== Document excerpt ==
--- START ---
Saturday, June 14, 2008
Requiem for the Arcades
Earlier this week, GBGames posted a link and commentary on an article in the Chicago Tribune entitled, "Video Arcades' Last Gasp." I was kind of surprised to feel as much nostalgia and sadness reading the article as I did.
I guess there's a thing about the "formative years." You assume life will always be the same as it was when you were thirteen - except the things you personally want to change, of course. For me, Gary Gygax was immortal (as was everyone else around me), Vinyl LPs were THE medium for music, Van Halen was going to rock forever, Harrison Ford was perpetually 40, George Lucas and Steven Spielberg were always going to make great movies, and video arcades and coin-operated video games were going to be permanent fixtures of American culture - though they'd just keep getting better and better.
--- END ---
== Directions ==
According to the blog post on video arcades, what is the title of the Chicago Tribune article that GBGames linked to?

== Data below ==
--- START ---
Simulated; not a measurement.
{"formula": "Ag3CuS2", "space_group": "I4_1/amd", "property": "relaxed structure and ground state", "method": {"name": "r²SCAN+D4", "program": "dft", "in_general": "The crystal is relaxed with density functional theory in a plane-wave PAW code, using r²SCAN+D4, with spin. That is r²SCAN, a meta-GGA functional, with the D4 correction for dispersion forces. DFT starts from a learned potential's guess (PET-MAD or PET-OMat) where that lies near the starting structure, and from the starting structure too where the guess goes far. A few collinear magnetic orders are tried wherever a moment survives, and the relaxation keeps the starting symmetry unless such an order lowers it. All this is at 0 K, for perfectly ordered crystals, without zero-point energy, spin–orbit coupling or a Hubbard U. D4 adds an attraction between pairs of atoms, whose strength goes by their elements, their numbers of neighbours and their estimated charges, and a term for triples. For many elements the pairs' strength can change abruptly with the number of neighbours, which put steps of up to 40 meV per atom in the energies of their measured crystals as we scaled the cells. Such steps turned up with Be, Na, Mg, K, Ca, Cr, Mn, Fe, Co, Ni, Rb, Sr, Tc, Ru, Pd, In, Sn, Cs, Ba, Eu, Re, Os, Tl and Pb, though seldom with some of them. Smaller ones, of up to about 7 meV per atom, also turned up with some of the other elements, most often Mo and W."}, "values": {"volume_Å3_per_atom": 17.69, "density_g_per_cm3": 7.06, "formation_energy_eV_per_atom": -0.131, "band_gap_eV": 0.32, "least_direct_gap_eV": 0.36, "magnetic_order": "none"}, "structure": {"origin_choice": 2, "cell": {"a": 8.226, "c": 12.549}, "sites": [["Ag", "8c", 0, 0, 0], ["Ag", "16g", 0.3152, 0.5652, 0.875], ["Cu", "8e", 0, 0.25, 0.2273], ["S", "16h", 0, -0.0113, 0.2159]], "relaxed_in": "r²SCAN+D4", "starting_structure": "a measured one from the Crystallography Open Database", "before_relaxation": {"space_group": "I4_1/amd", "origin_choice": 2, "cell": {"a": 8.671, "c": 11.757}, "sites": [["Ag", "8c", 0, 0, 0], ["Ag", "16g", 0.3119, 0.5619, 0.875], ["Cu", "8e", 0, 0.25, 0.2153], ["S", "16h", 0, 0.001, 0.2125]]}}, "measured": ["Measured at an unlisted temperature: a = 8.671 Å and c = 11.757 Å (Baker et al., Australian Journal of Chemistry, 1992; COD 9012598). The relaxed volume is 3.9% smaller. In the measured cell, the relaxed fractional coordinates put every atom within 0.15 Å of its measured place. One Ag atom's 2 nearest Cu in the measured crystal lie at a mean of 2.97 Å, and in the relaxed one the same atoms lie at a mean of 2.84 Å. One Ag atom's 4 nearest Ag in the measured crystal lie at a mean of 3.13 Å, and in the relaxed one the same atoms lie at a mean of 3.20 Å. Either the calculation or the measurement may be at fault, since published coordinates are often much less sure than the cell."], "notes_on_the_results": {"notes": ["Relaxed Ag₃CuS₂: space group I4_1/amd, 24 atoms in the primitive cell, 17.69 Å³ per atom, 7.06 g/cm³", "Neighbours: Ag1 has 6 S (2 at 2.71 and 4 at 2.88 Å) and 4 Ag at 3.08 Å [AgS₆ octahedron, angles 80 to 100°]. Ag2 has 4 S (2 at 2.59 and 2 at 2.90 Å), 4 Cu (2 at 2.84 and 2 at 3.27 Å) and 6 Ag (2 at 3.04, 2 at 3.08 and 2 at 3.32 Å). Cu has 2 S at 2.15 Å (172° apart) and 8 Ag (4 at 2.84 and 4 at 3.27 Å). S has 1 Cu at 2.15 Å and 7 Ag at 2.59 to 2.90 Å. The shortest Cu–Cu distance is 3.71 Å.", "Formation energy: −0.131 eV per atom, from fcc Ag (space group Fm-3m), fcc Cu (space group Fm-3m) and orthorhombic S₈ (space group Fddd).", "Magnetism: no moments survive from a start with parallel spins.", "Band gap (r²SCAN+D4): 0.32 eV, indirect, from a point near k = (0, 0, 0.51) to Γ. At their nearest, the two edges' k-points lie 0.25 Å⁻¹ apart. The least direct gap is 0.36 eV, at Γ. Here k is in the reciprocal axes of the conventional cell."]}, "run_times": {"this_calculation": ["r²SCAN+D4 single point, 5 runs (24 atoms): from 9 s (3×3×3 k-mesh, light settings) to 74 s (128 k-points) on 4 vCPUs, summing to 2.5 min.", "r²SCAN+D4 relaxation, 2 runs (24 atoms, 75 k-points): 6 s (2 steps) and 14 s (9 steps) on 16 vCPUs (AMD EPYC).", "r²SCAN+D4 single point with band energies (24 atoms, 75 k-points, bands at 60 k-points): 12 s on 16 vCPUs (AMD EPYC).", "r²SCAN+D4 single point with band energies (24 atoms, 75 k-points, bands at 9 k-points): 24 s on 4 vCPUs (Intel Xeon).", "Together these used 20 vCPU-minutes."]}}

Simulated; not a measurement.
{"formula": "Ni2CoSb", "space_group": "P4/mmm", "property": "optical response and colour of a metal", "method": {"name": "r²SCAN", "program": "dft", "known_error": "In our tests on 21 metals, its reflectance near 633 nm missed the measured one by 4 percentage points in the median, but by 19 to 28 in copper, TiN and AuAl₂, and in an earlier test by 38 in VN."}, "notes": ["The spectrum is that of independent particles, without local fields or spin–orbit coupling. The free electrons' damping isn't calculated, but taken as 0.1 eV. The transitions between bands are smeared by 0.1 eV, and their lifetimes, which would smooth peaks and dips, are left out.", "A reflectance is a flat surface's at normal incidence, and the colour is that of its mirror reflection in daylight. They and ε are means over polarisations. The film is free-standing and has that mean ε, and the sunlight is AM1.5G. The sphere is far smaller than the wavelength, and a value for a range is a mean over photon energy.", "These are the figures of the magnetic order that is given, and can change much with that order. The plasma energy and colour can be far off if the moments are false.", "The lowest plasmon is taken as the first energy at which ε₁ rises through zero with an ε₂ under 2, or under 5 if that zero is sharp. The strongest peak of energy loss can lie far higher. Over 8 eV ε₁ often grazes zero, so the plasmon can be many eV wide, and another zero could have counted. Its energy hasn't been tested against measurement.", "The remaining notes are on the crystal's structure and ground state.", "r²SCAN puts the magnetic metals Cr, Fe and Co too low in energy beside many of their compounds, so one that has been made can seem unstable, most of all where that element is among its competing phases.", "r²SCAN can give a metal moments that are too large, or that the real one lacks, and can choose the wrong order."], "values": {"unscreened_plasma_energy_of_free_electrons_eV": 4.72, "polarisation_of_plasmon_and_onset": "none, as they are those of the mean ε", "lowest_plasmon_eV": 16.75, "interband_onset_eV": null, "reflectance_percent": {"450 nm": 54, "550 nm": 57, "633 nm": 55, "650 nm": 56}, "permittivity_at_633_nm": {"ε1": 0.53, "ε2": 21}, "interband_ε2": {"0.5 eV": 20, "0.75 eV": 32, "1 eV": 37, "1.25 eV": 29, "1.5 eV": 26, "2 eV": 21, "3 eV": 11, "5 eV": 9.0}, "colour_CIELAB": {"L*": 80, "a*": -4, "b*": 3, "C*": 5}, "sunlight_absorbed_by_an_opaque_piece_percent": 41, "daylight_through_a_10_nm_film_percent": 20, "width_of_hyperbolic_range_eV": 0.0, "absorption_of_a_small_sphere_in_water_um2_per_um3": {"400 to 700 nm": 17, "700 to 1350 nm": 4.7}, "mean_interband_ε2_from_800_to_2500_nm": 30}, "structure": {"cell": {"a": 3.673, "c": 3.768}, "sites": [["Ni", "2e", 0, 0.5, 0.5], ["Co", "1a", 0, 0, 0], ["Sb", "1c", 0.5, 0.5, 0]], "relaxed_in": "r²SCAN", "starting_structure": "a calculated one from the Alexandria database"}, "ground_state": {"method": "r²SCAN", "program": "dft", "energy_above_hull_meV_per_atom": 148, "magnetic_order": "ferromagnetic"}, "notes_on_the_results": {"notes": ["The mean ε₁ first rises through zero at 0.70 eV, but with an ε₂ of 31 that is too damped to count as a plasmon. The lowest zero that is sharp, or has little loss, is the plasmon at 16.75 eV.", "Up to 8 eV, the mean ε₂ of the transitions between bands has a local peak of 42 at 0.9 eV. It is already over 1 at 0.3 eV, the lowest energy that is looked at, so no onset is given. A clear window, in which it stays under 1 just above the plasmon, is looked for only where the plasmon lies under 5 eV.", "At 633 nm, by axis, ε is −3.3 + 19i across c and 8.1 + 25i along c. Depending on the polarisation, it reflects 56% across c and 54% along c, a contrast of 3 points by the unrounded values.", "The absorption of a small sphere of it in water has no strong, clear peak between 0.5 and 5 eV, but rises to 47 μm² per μm³ by 5 eV. The sphere's plasmon needs ε₁ near −3.5 and a small ε₂.", "From 0.92 eV to 2.28 eV, ε₁ is negative for one polarisation and positive for another, and that is the widest of several such stretches. But to count as hyperbolic it has to be larger in size than ε₂ in both, and no such range is 0.05 eV wide. Within that stretch it comes nearest at 1.52 eV, where ε is −7.2 + 27i across c and 11 + 23i along c."]}, "run_times": {"this_property": ["r²SCAN single point with independent-particle optics (4 atoms, 3,888 k-points, 972-point k-mesh for the optics, 69 bands, k·p interpolation between the k-points, spin-polarised): 1.9 min on 4 vCPUs (AMD EPYC)."]}}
--- END ---
== Task answer ==
"Video Arcades' Last Gasp"